Text excerpt Block Start

To add a further level of complexity, the terraces we see nowadays are the result of a never-ending project of building, reconstruction and repairing – a process that has continued for many generations. Thus, even if artifacts are found nearby, it’s difficult to ascertain whether they belong to the time the terrace was originally constructed or to a later time when it was repaired.
Despite these difficulties, the working assumption was that the first terraces in the area were constructed thousands of years before the Common Era. Indeed, the argument went, some of the terraces we still see today are remnants of terraces built by the residents of the Kingdom of Judah during the Iron Age (the Biblical era), or in subsequent classical periods (Hellenistic, Roman and Byzantine) at the latest.
Researchers assumed there was a close link between the existence of prosperous communities in these hills – such as during the Iron Age or the Byzantine period – and the covering of these hills with extensive terrace systems. The common assumption was that agriculture wasn’t possible in these hills without terraces (or maybe mountain goats).
In order to overcome the inherent difficulties in dating these terraces, researchers used a method called Optically Stimulated Luminescence to address the issue. Researchers included Yuval Gadot from Tel Aviv University; Uri Davidovich from the Hebrew University of Jerusalem; Naomi Porat from the Geological Institute; and Gideon Avni from the Israel Antiquities Authority.
OSL is based on dating the last time at which quartz particles in the earth were exposed to the sun. This is based on the radioactive radiation they accumulate once they are hidden from sunlight. Gadot explains: “A grain of sand starts out in Sudan, gets carried in the wind and settles on the ground. As long as it’s exposed to light, it has no electric charges. As soon as it’s covered, it starts accumulating electrical charges. A farmer then comes along and gathers earth into his basket or pail, subsequently pouring it onto a terrace he has built. The grain is reexposed to the sun and the charges are reset at zero again. This is how we know when the earth containing it was poured onto the terrace.”
Working in the dark
In their study, the researchers gathered earth samples from the bottom of a terrace. In order to avoid resetting the electrical charges on the grains of quartz, Porat performed this in darkness, covered by a thick down blanket.
The data was analyzed at the Geological Institute and the results were stunning: nearly all the tested samples showed that the terraces were constructed only over the last 400 years. There was no building by Judeans, Hellenists or Romans – not even Crusaders or (12th-13th century) Mamluks. Instead, the study says, credit for creating the landscape around Jerusalem must go to the Arab fellaheen (agricultural laborers) who lived here during Ottoman times.

Text excerpt Block End

What to produce:
Use the article on dating the terraces to answer these short questions.
1. What method did the researchers use to date the terraces?
2. What was Porat covered by while gathering the earth samples in darkness?
3. Over what period were the terraces constructed, according to nearly all the tested samples?

Stored data Block Start

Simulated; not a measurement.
{"formula": "Ba3Sn2Sb4", "space_group": "C2/c", "property": "spin–orbit splittings at the band edges", "method": {"name": "r²SCAN with spin–orbit coupling", "program": "dft", "known_error": "In our tests on 11 semiconductors with no atom heavier than tellurium, r²SCAN's split-off energies were typically 5% under the measured ones (in Carrier and Wei, arXiv:cond-mat/0403409), while its gaps are usually too narrow, and its spin splittings have had only one test against measurement (Sakano et al., arXiv:1205.3005)."}, "notes": ["The bands, and so the gap, were made self-consistent with spin–orbit coupling, with no atom moved.", "The crystal has an inversion, which with time reversal keeps every level twofold, so no band's spins are split.", "Coordinates of k are in the reciprocal axes of the conventional cell."], "caution": "The crystal's structure or ground state is in some doubt; see the notes after the results.", "structure": {"cell": {"a": 10.497, "b": 19.162, "c": 8.295, "beta": 122.04}, "sites": [["Ba", "4e", 0, 0.0656, 0.25], ["Ba", "4e", 0, 0.3169, 0.25], ["Ba", "4e", 0, 0.5626, 0.25], ["Sn", "8f", 0.1581, 0.1754, 0.8454], ["Sb", "8f", 0.2458, 0.4428, 0.2522], ["Sb", "8f", 0.2459, 0.3053, 0.7615]], "relaxed_in": "r²SCAN+rVV10", "starting_structure": "a guess, made by putting other elements into another crystal's structure, and relaxing or resizing it with learned potentials"}, "values": {"r²SCAN_gap_without_the_coupling_eV": 0.42, "r²SCAN_gap_with_the_coupling_eV": 0.37, "valence_top_at": "Γ", "conduction_bottom_at": "near k = (0.18, 0.01, 0.29)", "valence_spin_splitting_meV": 0, "valence_spin_splitting_coefficient_α_eV_Å": 0, "conduction_spin_splitting_meV": 0, "conduction_spin_splitting_coefficient_α_eV_Å": 0}, "ground_state": {"method": "r²SCAN+rVV10", "program": "dft", "energy_above_hull_meV_per_atom": 5, "magnetic_order": "none"}, "notes_on_the_results": {"notes": ["Without the coupling, neither edge is a threefold level that lies clear of the other bands, so no split-off energy is given.", "The remaining notes are on the crystal's structure and ground state.", "Learned potentials relaxed some other structures of this formula and put them higher, and DFT didn't calculate them, so one may still be lower.", "In r²SCAN+rVV10, a gap as narrow as this crystal's is often half the real one, or less."]}, "run_times": {"this_property": ["r²SCAN single point (18 atoms, 16 k-points): 43 s on 4 vCPUs (Intel Xeon).", "r²SCAN single point (18 atoms, 60 k-points): 26 s on 16 vCPUs (Intel Xeon).", "r²SCAN single point with band energies, 3 runs (18 atoms, 36 k-points): from 11 s (bands at 22 k-points) to 48 s (bands at 91 k-points) on 16 vCPUs, summing to 70 s.", "r²SCAN+SOC single point with band energies (18 atoms, 24 k-points, with a search for the band edges over many further k-points): 27 s on 16 vCPUs (AMD EPYC).", "Together these used 36 vCPU-minutes."]}}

Stored data Block End

Result of this exercise:
1. Optically Stimulated Luminescence (OSL)
2. A thick down blanket
3. Only over the last 400 years